If you're married, you'll discover that it's not the easiest thing in the world to go on a date. This is only partially true. However, trips to Home Depot, or dates where you compare the price of various contact solutions at Target sometimes don't quite hit the spot. You're always trying to scrimp and save because you've got no money and a baby is on the way et al. You're pretty much up a nice creek but with only poo paddles. I figured out how to make it work today.

Wake up early. If you're going to take your wife out on a date it's important to wake up early. You need the element of surprise on your side. It's important to catch her at a moment when she's still a bit tired and hasn't thought of how unkempt the wood floors are and how much the tiles could use a good scrubbing. These are the sorts of things that might take root on a Saturday, and once they are firmly entrenched you will find yourself taking out the garbage and mowing the lawn, and emptying out the ashes from last night's BBQ. It is Saturday and these things are unacceptable.

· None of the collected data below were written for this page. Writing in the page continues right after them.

Simulation summary

Hg<sub>3</sub>CdRh<sub>2</sub> (Cmmm, #65) (under uniaxial strain of -1.5% in the [010] direction) was studied in SOGGA11, where its volume equals 18.5 A^3/atom.

TlY<sub>2</sub>CsSe<sub>4</sub> (P-6m2, #187) was studied in MS-B86bl, where its volume equals 31.7 A^3/atom.

Mg<sub>3</sub>BN<sub>3</sub> (P4/mmm, #123) was studied in OFR2, where its volume equals 10.6 A^3/atom. Measurements on Mg3BN3 (P63/mmc) find a volume of 12.46 Å³/atom (diffraction).

Bi<sub>2</sub>Au<sub>3</sub>Na<sub>2</sub>Cs (R-3m, #166) was studied in r2SCAN meta-GGA, where its volume equals 30.8 A^3/atom.

PtS (P4<sub>2</sub>/mmc, #131) (3 GPa) was studied in PET-OMat-S (machine-learned potential), where its volume equals 18.5 A^3/atom. As measured, PtS (P42/mmc) at ambient pressure has a volume of 18.36 Å³/atom (diffraction).

Within r2SCAN meta-GGA, AgHg2LuSe2S2 (Cm) is found to have a volume of 27.3 A^3/atom.

Within r2SCAN meta-GGA, Al<sub>3</sub>GaN<sub>4</sub> (Amm2, #38) (-1% equibiaxial strain in (001)) is found to have a volume of 10.6 A^3/atom.

Within DFT (PBEsol), Nb3W2Mo (P2/m) is found to have a volume of 16.4 A^3/atom.

Hg5S4Se (I4/mmm) was studied in DFT (PBEsol), where its volume equals 20.9 A^3/atom.

Zn<sub>2</sub>MgSeTe<sub>2</sub> (P3m1, #156) (under uniaxial strain of +1.2% in the [0001] direction) was studied in PET-OMAD-S (machine-learned potential), where its volume equals 27.8 A^3/atom.

Mn<sub>2</sub>MoSi (Fm-3m, #225) was studied in DFT (PBEsol), where its volume equals 11.7 A^3/atom.

SnGeSe<sub>4</sub> (C2/m, #12) (-1.5% equibiaxial strain in (100)) was studied in DFT-LDA, where its volume equals 22.9 A^3/atom.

If you start whining about the day and sighing frequently your chances may improve. Being forlorn about the status of the world is a great way to enjoy your Saturday. Help her with the dishes in the morning to show that you're prepared to help but just not too enthused about doing it all day. Eat the same breakfast as her even if you don't want eggs. Bag up the leftovers in tupperwares like she likes, even though you know it will be thrown away in a day or two. Talk slyly about the impending baby, don't force it, but make it clear that you know that things are going to change that your Saturday's are going to start at 5 A.M.

After a certain point, she'll relent. Maybe because you remind her of her father or maybe because you've got a bit of what she likes to call boyish charm but someone else might just call it selfishness. Now that you're going to the tracks it's important that you prepare lunch, pack the bag and try to think of every eventuality. Bring some fruits and vegetables. Don't just pack the kind of stuff that you'd want. You have to make her think that it is her day. Try to stay downstairs as long as you can, even though you know she's upstairs puttering around. She's no doubt paying bills or worrying over your financial future, so it's important to not walk up those stairs until you're sure that you're going to be late and that she knows it.

When you walk into the room try not to sound too accusatory. Say something like, "Do those bills have a post time?" She doesn't know what post time means, but she's a smart girl, so she'll get gist. Say something like, "Don't bring your purse," to show her that you've been thinking ahead about how this whole trip is going to go. Say, "You just can't trust people at the track," so she'll think that you are knowledgeable and will keep her safe.

On the ride over try not to let her know how giddy you are. Have a discussion with her about literature but try to bring it around to how nice it is to be outside and doing something on a Saturday. Point out the high quality of the air blowing through the car window. Try and remind her that it is good to be alive on days like today. At the tracks, make all the bets. Don't let her choose anything. You did the gd research and now is your time to shine. Let her keep track of them though because she's a hell of a lot more organized than you.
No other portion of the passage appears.